Evolution of Star Clusters near the Galactic Center: Fully Self-Consistent N-Body Simulations

• Published in: The Astrophysical journal Vol. 686; no. 2; pp. 1082 - 1093
• Main Authors: Fujii, M, Iwasawa, M, Funato, Y, Makino, J
• Format: Journal Article
• Language: English
• Published: Chicago, IL IOP Publishing 20.10.2008; University of Chicago Press
• Subjects: Astronomy; Earth, ocean, space; Exact sciences and technology; Galaxies; Galaxy: kinematics and dynamics; Digital simulation; galaxies: star clusters; N body system; Stellar evolution; Numerical method; Star clusters; methods: numerical; Galaxy: center; Galaxy clusters; Kinematics; Galactic centers; Stellar dynamics
• ISSN: 0004-637X; 1538-4357
• DOI: 10.1086/591483

We have performed fully self-consistent N-body simulations of star clusters near the Galactic center (GC). Such simulations have not been previously performed, because it is difficult to generate fast and accurate simulations of these systems using conventional methods.
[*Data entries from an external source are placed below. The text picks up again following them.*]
Crystal record: In4SeS (Amm2)

This crystal was modelled from In2Se (Cmcm) by replacing 50% of the Se by S in an ordered pattern.

Our DFT code relaxed the cell in r2SCAN, with our DFT code's soft PAW datasets, plane waves to 500 eV, Gaussian smearing of 0.1 eV. A copy was also relaxed with the hybrid HSE06 (our DFT code), PBEsol (our DFT code) and the machine-learned potential PET-MAD-S 1.6.

Computing times, on virtual CPUs of a shared Intel Xeon server
Method | k-points | One run
r2SCAN (our DFT code) | 6×9×9 | 98 s on 2 CPUs
r2SCAN (VASP) | 6×9×9 | not given
PBEsol (our DFT code) | 6×9×9 | 98 s on 2 CPUs
r2SCAN+SOC (our DFT code) | 6×9×9 | 5 min on 2 CPUs
OFR2 (VASP) | 6×9×9 | not given
HSE06 (our DFT code) | 6×9×9 | 2.6 min on 8 CPUs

We used the Bridge code, which integrates the parent galaxy using a tree algorithm and the star cluster using a fourth-order Hermite scheme with individual time steps. The interaction between the parent galaxy and the star cluster is calculate with a tree algorithm. Therefore, the Bridge code can handle both the orbital and internal evolution of star clusters correctly at the same time. We here investigate the evolution of star clusters using the Bridge code, and compare the results with previous studies. We find that (1) the inspiral timescale of the star clusters is shorter than that obtained with 'traditional' simulations, in which the orbital evolution of star clusters is calculated analytically using the dynamical friction formula, and (2) core collapse of the star cluster increases the core density and helps the cluster to survive. The initial conditions of star clusters are not so severe as previously suggested.